The book is split into five sections, each covering Subversion from a different perspective.
This first part looks at Subversion from the beginner's perspective. It explains what version control is, why it is useful, and how Subversion fits into the version control world. It shows you how to install and set up Subversion, and it walks you through Subversion's essential features.
Chapter 1 An introduction to the essential concepts that make up a version control system.
Chapter 2 An introduction to Subversion's features and how they compare to some other common version control systems.
Chapter 3 A basic guide to installing Subversion on Linux, Windows, and Mac OS X.
Chapter 4 A tutorial walkthrough of Subversion, from creating your first repository to basic branching and merging.
The second part of the book examines Subversion from the perspective of the client user. It takes a detailed look at using the most important Subversion client commands, as well as properties, user configuration, and integration with a variety of external tools.
Chapter 5 Walk through a Subversion working copy and the commands used to interact with it. Most of the common Subversion client commands are covered in this chapter.
Chapter 6 How to use the Subversion tools to work with properties attached to versioned files.
Chapter 7 A look at Subversion client configuration and customization for an individual work environment.

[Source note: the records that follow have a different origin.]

Simulation summary

rev-vdW-DF2 on r2SCAN+rVV10 geometries run on Mn adatom on a free-standing graphene sheet with a C monovacancy edged by 3 N dopants, one on each rim site (remark: not checked against measurements; assumes that the spin changes freely; leaving the opening costs more) finished: barrier to pass through the sheet from where it lands = 1.78 eV
RPBE ΔSCF on r2SCAN+rVV10 geometries run on gaseous (tert-butylimido)tris(dimethylamido)tantalum (Ta(NtBu)(NMe2)3), C atom (bonded to 3 H and C; one of 3 alike), isolated, in vacuum (remark: its lab check passed, but lacked some of these elements) finished: core-level C 1s binding energy (from the vacuum level, calibrated to one measured line) = 289.74 eV, core-level C 1s binding-energy shift (relative to C bonded to 4 H in gaseous CH4) = -1.10 eV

Crystal	Case	Method	Remark	⁷¹Ga NMR quadrupolar coupling parameter C_Q [MHz]	Electric-field-gradient (EFG) asymmetry η
amorphous InGaZnO4 of low density (5.53 g/cm³)	Ga atom (bonded to 4 O; 3.87 Å from the defect) at an O vacancy holding one H (charge +1; as H on metal; the missing O was bonded to 3 Ga and 1 Zn; nearest metals Ga at 2.1 Å, Zn at 2.2 Å, Ga at 2.4 Å, Ga at 2.5 Å and Ga at 3.1 Å)	r2SCAN	such values missed their lab check; a learned potential made the glass; the structure isn't a minimum in HSE06	15.7	0.08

Calculations on BaMgSn2Se6 (C2/m) with r²SCAN yield a volume of 28.8 Å³ per atom.
With r²SCAN+U, we obtain for BaMnTaO5 (C2/m) a formation energy of -2.93 eV per atom.
Calculations on the (10-1) face of Nb2VSe9 (P2_1/m) with r²SCAN+rVV10 yield a work function of 5.12 eV.
Calculations on YVI5 (P2/c) with r²SCAN+U+rVV10 yield a density of 4.85 g/cm³ and an energy above competing phases of 9 meV/atom.
With r²SCAN, we obtain for the (105) face of TiVN2 (I4_1/amd) a work function of 3.07 eV.
With r²SCAN+U, we obtain for CoRh3O6 (P-3m1) a volume of 11.0 Å³ per atom.
Calculations on Nb2CoB2 (P4/mbm) with PBEsol+DMFT at 600 K with a fixed double counting, paramagnetic yield a paramagnet's gap by DMFT of 0.0 eV, a mass enhancement by DMFT of 2.74, an electronic heat capacity coefficient γ by DMFT, per formula unit of 59.7 mJ/(mol K²), a largest instantaneous local moment along one axis by DMFT of 1.70 μB and a paramagnet's largest lasting local moment along one axis by DMFT of 1.08 μB.
Calculations on MnCuAl2 (P4/mmm) with r²SCAN yield a formation energy of -0.28 eV per atom.
With r²SCAN, we obtain for Sr2O(SO4) (C2/m) a formation energy of -2.48 eV per atom.
With r²SCAN, we obtain for CrOs2Rh2 (R-3m) a formation energy of -0.03 eV per atom.
Calculations on CuHfSnO5 (Cc) with r²SCAN+rVV10 yield a formation energy of -2.23 eV per atom.
Calculations on Li2MoTe3 (Cmc21) with r²SCAN yield a formation energy of -0.69 eV per atom.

SrCaAg6 (Pmm2) was studied in r2SCAN meta-GGA, where its elastic constant C44 equals 16.4 GPa, its elastic constant C55 equals 21.0 GPa and its elastic constant C66 equals 27.1 GPa.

[transition-state theory on rev-vdW-DF2//r²SCAN+rVV10] otherwise Br-passivated Si(001)-2×1 surface, reaction Ge2H6(g) → GeH3* + GeH3* (dissociative adsorption) at the two atoms of one dimer (bare Si and bare Si), 2.36 nm² cell (remark: r2SCAN+rVV10 missed its lab check on barriers; a lower path may exist): log10 of the rate constant of crossing the barrier in s⁻¹ (from the adsorbed state, 800 °C) = 9.2, log10 of the rate constant of crossing the barrier in s⁻¹ (from the adsorbed state, 1000 °C) = 9.6
[DFT (r2SCAN)] Ti at the Σ13 (510)[001] symmetric tilt grain boundary in bcc Mo, substituting for Mo 1.6 Å from the boundary plane, one solute atom per 0.76 nm² (remark: this method missed its lab check): segregation energy from a substitutional site in bulk Mo (negative if bound) = 0.11 eV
Computed values

Calculations on orthorhombic SrYbAl₃O₇ (Cmm2, orthorhombic) with r²SCAN yield a dNN(Al–O) of 1.72 angstrom, a dNN(Yb–O) of 2.21 angstrom and a dNN(Sr–O) of 2.50 angstrom.
With r2SCAN+U+rVV10, we obtain for trigonal CeMnI₆ (P3̄1m, trigonal) a mean Bader effective charge QB of Ce of 1.83 e, a mean Bader effective charge QB of Mn of 1.18 e and a mean Bader effective charge QB of I of -0.50 e.
Calculations on monoclinic ordered PtSe₀.₅S₁.₅ (C2/m, monoclinic) with r2SCAN+rVV10 yield a slope of Eg versus pressure of -155 meV/GPa, a computed volumetric deformation potential of the energy gap of 4.54 eV, a computed aV (lowest direct gap) of 2.50 eV and a hydrostatic bulk modulus of 29.3 GPa.
With r2SCAN+U, we obtain for rhombohedral AlCr₂VO₆ (R3, rhombohedral) a K/μ of 1.92, a speed of sound (longitudinal) of 9.08 km s⁻¹, a transverse speed of sound of 5.03 km s⁻¹, an average elastic wave velocity vm of 5.61 km s⁻¹, a characteristic Debye temperature Θ of 787 K and a minimum lattice thermal conductivity of 2.4 W m-1 K-1.
Calculations on tetragonal CaLa₅Ag₄ (P4/mmm, tetragonal) with r²SCAN yield a dNN(La–Ag) of 3.27 angstrom and a dNN(Ca–Ca) of 3.81 angstrom.
Calculations on tetragonal CaCrC (P4/nmm, tetragonal) with r2SCAN+rVV10 yield an absorption cross section per unit volume of a small sphere in water from 400 to 700 nm of 23 μm²/μm³ and an absorption cross section per unit volume of a small sphere in water from 700 to 1350 nm of 8.9 μm²/μm³.
With r2SCAN+U, we obtain for triclinic Li₁₂Mo₅O₁₇ (P1̄, triclinic) a distance to the convex hull of 28 meV atom⁻¹ and a theoretical density of 4.42 g/cm3.
With r²SCAN, we obtain for orthorhombic Ca₂FePt₂ (Immm, orthorhombic) a volume per atom of 21 A^3/atom.
Calculations on hexagonal SrAl₂Si₂ (P6₃/mmc, hexagonal) with r²SCAN yield a mean Bader effective charge QB of Sr of 1.38 e, a mean Bader effective charge QB of Al of 1.82 e and a mean Bader effective charge QB of Si of -2.51 e.
With r²SCAN, we obtain for orthorhombic HfZr₂Cu₃Al₃ (Amm2, orthorhombic) a dNN(Cu–Al) of 2.51 angstrom, a dNN(Hf–Cu) of 2.72 angstrom and a dNN(Zr–Cu) of 2.74 angstrom.
Calculations on orthorhombic Y₆GaSi₂ (Immm, orthorhombic) with r²SCAN (remark: metallic, and in good metals electrons carry most of the heat) yield a K/μ of 1.56, a speed of sound (longitudinal) of 4.97 km s⁻¹, a transverse speed of sound of 2.92 km s⁻¹, an average elastic wave velocity vm of 3.24 km s⁻¹, a characteristic Debye temperature Θ of 326 K and a minimum lattice thermal conductivity of 0.69 W m-1 K-1.
With r²SCAN, we obtain for orthorhombic ScMgZn₆ (Amm2, orthorhombic) an average Bader volume of Sc of 11.7 Å³, an average Bader volume of Mg of 6.2 Å³ and an average Bader volume of Zn of 18.3 Å³.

Simulation summary

alpha-TiO (space group C2/m) by PBEsol → d_min(Ti–any atom) 1.973 Å
titanium dioxide(B) (space group C2/m) by LDA → d_min(Ti–any atom) 1.754 Å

1. Ti-alloyed polar Pca2₁ Hf0.5Zr0.5O2 with Ti on 6.25% of cation sites, clamped to the polar phase's (001) plane at +3% biaxial strain, in its own lowest orientation, one quasi-random Hf15Zr15Ti2O64 cell: r2SCAN+rVV10 Bader charge of Ti (average) 2.36 e, Bader charge of Hf (average) 2.73 e, Bader charge of Zr (average) 2.69 e, Bader charge of O (average) -1.35 e
2. Ti-alloyed polar Pca2₁ HfO2 with Ti on 6.25% of cation sites, clamped to the polar phase's (001) plane at -3% biaxial strain, in its own lowest orientation, one quasi-random Hf30Ti2O64 cell: r2SCAN+rVV10 Bader charge of Ti (average) 2.36 e, Bader charge of Hf (average) 2.73 e, Bader charge of O (average) -1.35 e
First-principles data

[PBEsol] tetragonal Ba3Ru2O7 (barium ruthenium oxide) (I4/mmm): lattice constant c = 21.32 Å, density = 7.252 g/cm³, mean distance to the nearest neighbour = 2.170 Å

First-principles data

| Compound | Symmetry | Functional | Calculated band gap [eV] |
|---|---|---|---|
| CdHf₂C | R3̄m, No. 166 | r2SCAN+rVV10 | 0.00 |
1. H adatom on free-standing penta-PdS₂ monolayer: hybrid DFT (HSE06) (remark: such sites, shapes and spins missed their lab check) height of the H atom above the outermost atomic plane (q = 0) 1.56 Å, Q_B(H) at q = 0 0.00 e, net magnetic moment from spin at q = -1 0.0 μ_B, nearest-neighbour H–S distance in charge state -1 1.46 Å, Q_B(H) at q = -1 0.22 e
2. hydrogen adatom on free-standing single-layer 1T-SnSe₂: hybrid DFT (HSE06) (remark: such sites, shapes and spins missed their lab check) height of the H atom above the outermost atomic plane (q = -1) 0.72 Å, Q_B(H) at q = -1 -0.05 e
MgZnSi2O6 (R3) was studied in r²SCAN, where its ΔE_f equals -2.67 eV atom⁻¹.
Within PET-MAD-S 1.6 (machine-learned potential), InTe (F-43m) is found to have a volume per atom of 41.4 Å^3/atom. As measured, InTe (Fm-3m) has a volume of 29.22 Å³/atom (diffraction).
Within r²SCAN, Sn3Si4C5Ge2 (Cm) is found to have an a of 13.30 Å, a b of 3.178 Å, a lattice parameter c of 10.05 Å, a theoretical density of 5.272 g/cm^3, a mean NN distance of 2.039 Å and a β angle of the conventional unit cell of 92.05 deg.
cesium cobalt bromide (Cs3CoBr5) (I4/mcm) (+2% biaxial strain in the (001) plane) was studied in GGA-PBE, where its total magnetic moment per atom equals 0.33 Bohr magnetons per atom.
Within GGA-PBEsol, Ta4OsFe2Ir (R-3m) (-2.4% uniaxial strain along [0001]) is found to have a total magnetic moment per atom of 0.44 Bohr magnetons per atom.
Ti8CN3 (P2/m) (+4.5% uniaxial strain along [010]) was studied in r²SCAN, where its maximum distance from C to its first-shell neighbors equals 2.138 Å and its ⟨ε_⊥⟩ equals -0.926 %.
Within PBE+D3(BJ), Ir2ClBr5 (Amm2) (remark: doubtful) is found to have a m_e* of 1.33 m0.
HgMgSeTe (R3m) (+6.75% shear strain between [11-20] and [0001]) was studied in LDA, where its calculated energy band gap equals 0.29 eV.
scandium nickel phosphide (ScNiP) (F-43m) was studied in LDA, where its volume per atom equals 14.3 Å^3/atom.
Zn2GaAl3O8 (Cm) (-4.5% biaxial strain in the (010) plane) was studied in LDA, where its a equals 16.19 Å, its b equals 3.232 Å, its lattice parameter c equals 5.071 Å, its theoretical density equals 5.153 g/cm^3, its mean NN distance equals 1.844 Å and its shortest Ga nearest-neighbour distance equals 1.811 Å.
Within HSEsol, Zr3GeO8 (Cm) is found to have a calculated energy band gap of 5.30 eV.
Within WC, Mg7Mn (Fm-3m) (remark: not the ground state) is found to have a total magnetic moment per atom of 0.45 Bohr magnetons per atom.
First-principles data

r2SCAN meta-GGA run on Σ3 (111)[1-10] symmetric tilt grain boundary in CsCl-type IrAl (remark: not checked against measurements) finished: grain-boundary energy γGB = 1.556 J/m2, excess volume per area, ΔV/A = 0.63 Å
r2SCAN meta-GGA run on Σ31 (7-32)[11-2] symmetric tilt grain boundary in bcc Mo (remark: this method missed its lab check) finished: grain-boundary energy γGB = 2.084 J/m2, excess volume per area, ΔV/A = 0.26 Å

Chapter 8 An overview of many of the client tools that Subversion can integrate and interact with.
This is a look at Subversion from the admin's perspective. In this section, I talk about repository administration and organization. I show how to use automation to help integrate Subversion into your development process, and I examine the nuts and bolts of such things as repository security and migration from another version control system.
Chapter 9 Tips on repository organization, as well as how to migrate an old repository to Subversion with minimal loss of history and metadata.
Chapter 10 Basic repository administration: security, backup, and repository maintenance.
Chapter 11 An in-depth look at automation in Subversion, using hook scripts, metadata, and the Subversion API. Includes a number of example scripts that you can use in your project.
This part takes a look at Subversion from the project manager's perspective. It looks at the software development process and how Subversion can fit into a variety of different types of projects, with many different policies and philosophies.
Chapter 12 An overview of different policies adopted by many development projects and how Subversion can be used to complement those policies.
Chapter 13 An examination of the software development process and how Subversion can be integrated into that process.
Chapter 14 Case studies that examine both archetypal and real-world projects and their use of Subversion.
The final section is a Subversion command reference. When you need to look up something quickly, it can be difficult to sift through paragraphs of expositional language. This section takes the essential technical information from the Subversion commands and makes it easy to find quickly.